I guess ill be in the minority to say that i was not impressed with the "New Halloween". I saw it last night and from the reviews was really looking forward to enjoying it, Don't get me wrong, i liked it but far from loved it. The story was OK but it was pretty predictable, badly written and not scary at at all. Some of the kills were violent/brutal but i did not even flinch at the "jump scares". I just felt there were a lot of holes and dumb people doing dumb things throughout... but it was a horror flick so that is to be expected. I did enjoy the "easter eggs" throughout and liked that there were nods to the franchise but in the end it was just an OK horror movie and i was hoping for great! Music was A+ though and as always, so great to hear on the big screen!
@wizeguy I didn’t go into the new Halloween from a horror perspective, but more as a slasher/thriller. I got hit by a couple jump scares, but for the most part I took tension away from that movie the most. I was just really tense for majority of it. The Easter eggs were definitely fun, and the score was incredible. The intro alone had me so hyped early on.
I agree, The intro gave me goosies! Spoiler I did love the kid that played Julian. Dude is a little scene stealer!
So basically, it was EXACTLY like the original. With slightly more gore, and not enough "totally"! Just moments ago I finished my ?th rewatch of the original - its ridiculousness is what makes it so great! Annie being the hugest megabitch to her friends is so much fun to laugh at again and again.
Sooo there's going to be discussion about this week's episode of The Goldbergs in this thread right??

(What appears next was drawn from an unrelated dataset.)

Calculated properties

At the GGA-PBEsol level, WMoO5 [C2/m, No. 12] (C2/m order with 86% unlike pairs) shows a density of states within about 0.4 eV of the Fermi energy of 0.357 states/eV per atom, a spin polarization around the Fermi energy of 6.97 %, a maximum site-projected spin moment of 0.642 μ_B and a ΔE vs. Amm2 order of 8.635 meV atom⁻¹.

I loved the original and still do. Its a classic. I get that the new one was done much like the first but being that the original was made in the 70s and has the old school look and super creepy feel, it sits up there with one of my all time favorite horror flicks. I just did not love the new one. It is possible to not like the new one AND still like the original. Having said that, I am a fan of 80s slasher/Horror films that are often cheesy/campy (Friday the 13th, which is my favorite horror franchise) but during that time i was a kid so those films were also scary. The way horror was filmed back then was gritty and sloppy which made them more authentic. This is just my opinion. I will still see the sequel to the Blumhouse version of Halloween if/when it comes out because at the end of the day its still a Halloween movie and i always love seeing Michael Myers on the big screen. Speaking of Friday the 13th, this article just came out: https://www.polygon.com/2018/10/22/18010868/friday-the-13th-reboot-lebron-james-production
I think I get it. For me very few movies ever capture that gritty, dirty slasher feel from the 70s and early 80s. They are either to clean or try to hard to be torture porn and just aren't enjoyable. I thought Halloween did a great job of feeling like it was in a modern setting but still capturing the unstoppable killer vibe. That one shot scene of him walking through the neighborhood was pretty damn impressive especially for one continuous shot. I loved how that one kid was all "Uhh he killed a few people so what? Worse stuff happens every single day!". Yeah people do stupid things but that is true of most horror and always has been. I enjoyed how he murdered people brutally but the movie didn't go out of it's way to show them suffering. It wasn't distasteful at all, more matter of fact killing which makes the killer seem so disconnected and cold. Like it wasn't for enjoyment or even just evil. It was just who he was.
So Summer of '84. I gotta say, I kinda dug it. It could have been at least 15 minutes shorter, and they did not nail the '80s aesthetic, but I liked it nonetheless. I'm kind of a sucker for Rear Window type stories, hell I even like Disturbia, so this kinda hit my wheelhouse in that regard. The end was interesting as well. I was not a fan of the retro-jack-off-session that was Turbo Kid, but I think these guys can go on to better things after this. It's up on Shudder now, so if you're already subscribed it's worth a look, IMO.